▶ **The problem**: As an exercise, copy out the entries exactly as written.

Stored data
AlPO4 (I-4) by PBE => conduction-band effective mass 0.57 m₀
CdPtH6 (R-3m) by HSE06@PBE => calculated E$_{g}$ (direct) 4.301 eV
PdCo (R-3m), -0.75% biaxial strain in the (0001) plane by MACE-MPA-0 (machine-learned potential) (remark: not the ground state) => strain energy E$_{s}$ 1.838 meV per atom, mean in-plane stress σ$_{∥}$ (positive = tensile) -2.982 GPa
Ga$_{2}$TaNbN$_{4}$ (P3m1), P3m1 site ordering, fraction of unlike pairs = 10% by MACE-MPA-0 (machine-learned potential) => highest Gamma-point phonon wavenumber of the calculated cell 616.1 cm-1, energy difference ΔE with respect to the P-6m2 arrangement having 40% dissimilar-atom pairs 46.70 meV per atom
HfNbTi2O8 (Pmmm) by r2SCAN => longest center-to-vertex distance in the O coordination polyhedron 2.049 angstrom
W$_{2}$Mo$_{3}$ (Fmmm) by LDA => calculated energy band gap 0.00 eV
MnZrO3 (R3c), -2% biaxial strain in the (0001) plane by r2SCAN => largest atomic spin magnetic moment 4.440 μB
AgCuO (Cmme), at p = 5 GPa by PET-OMAD-S (machine-learned potential) (remark: without LO-TO splitting) => ω$_{max}$(Γ) 664 cm-1
Sn$_{2}$SiGeO$_{8}$ (Immm), -2.25% (001) biaxial strain, out-of-plane dimension fixed by HSE06@PBE => calculated energy band gap 4.01 eV
MgHgZn$_{3}$Se$_{5}$ (R3m) by LAK (remark: doubtful: it includes the strain energy of another functional's geometry) => ΔE$_{f}$ -0.82 eV per atom
HfMoN$_{2}$ (P-3m1), P-3m1 site ordering, fraction of unlike pairs = 8% by r2SCAN => cell volume per atom 11.0 A^3/atom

▶ **Result of the task**:
AlPO4 (I-4) by PBE => conduction-band effective mass 0.57 m₀
CdPtH6 (R-3m) by HSE06@PBE => calculated E$_{g}$ (direct) 4.301 eV
PdCo (R-3m), -0.75% biaxial strain in the (0001) plane by MACE-MPA-0 (machine-learned potential) (remark: not the ground state) => strain energy E$_{s}$ 1.838 meV per atom, mean in-plane stress σ$_{∥}$ (positive = tensile) -2.982 GPa
Ga$_{2}$TaNbN$_{4}$ (P3m1), P3m1 site ordering, fraction of unlike pairs = 10% by MACE-MPA-0 (machine-learned potential) => highest Gamma-point phonon wavenumber of the calculated cell 616.1 cm-1, energy difference ΔE with respect to the P-6m2 arrangement having 40% dissimilar-atom pairs 46.70 meV per atom
HfNbTi2O8 (Pmmm) by r2SCAN => longest center-to-vertex distance in the O coordination polyhedron 2.049 angstrom
W$_{2}$Mo$_{3}$ (Fmmm) by LDA => calculated energy band gap 0.00 eV
MnZrO3 (R3c), -2% biaxial strain in the (0001) plane by r2SCAN => largest atomic spin magnetic moment 4.440 μB
AgCuO (Cmme), at p = 5 GPa by PET-OMAD-S (machine-learned potential) (remark: without LO-TO splitting) => ω$_{max}$(Γ) 664 cm-1
Sn$_{2}$SiGeO$_{8}$ (Immm), -2.25% (001) biaxial strain, out-of-plane dimension fixed by HSE06@PBE => calculated energy band gap 4.01 eV
MgHgZn$_{3}$Se$_{5}$ (R3m) by LAK (remark: doubtful: it includes the strain energy of another functional's geometry) => ΔE$_{f}$ -0.82 eV per atom
HfMoN$_{2}$ (P-3m1), P-3m1 site ordering, fraction of unlike pairs = 8% by r2SCAN => cell volume per atom 11.0 A^3/atom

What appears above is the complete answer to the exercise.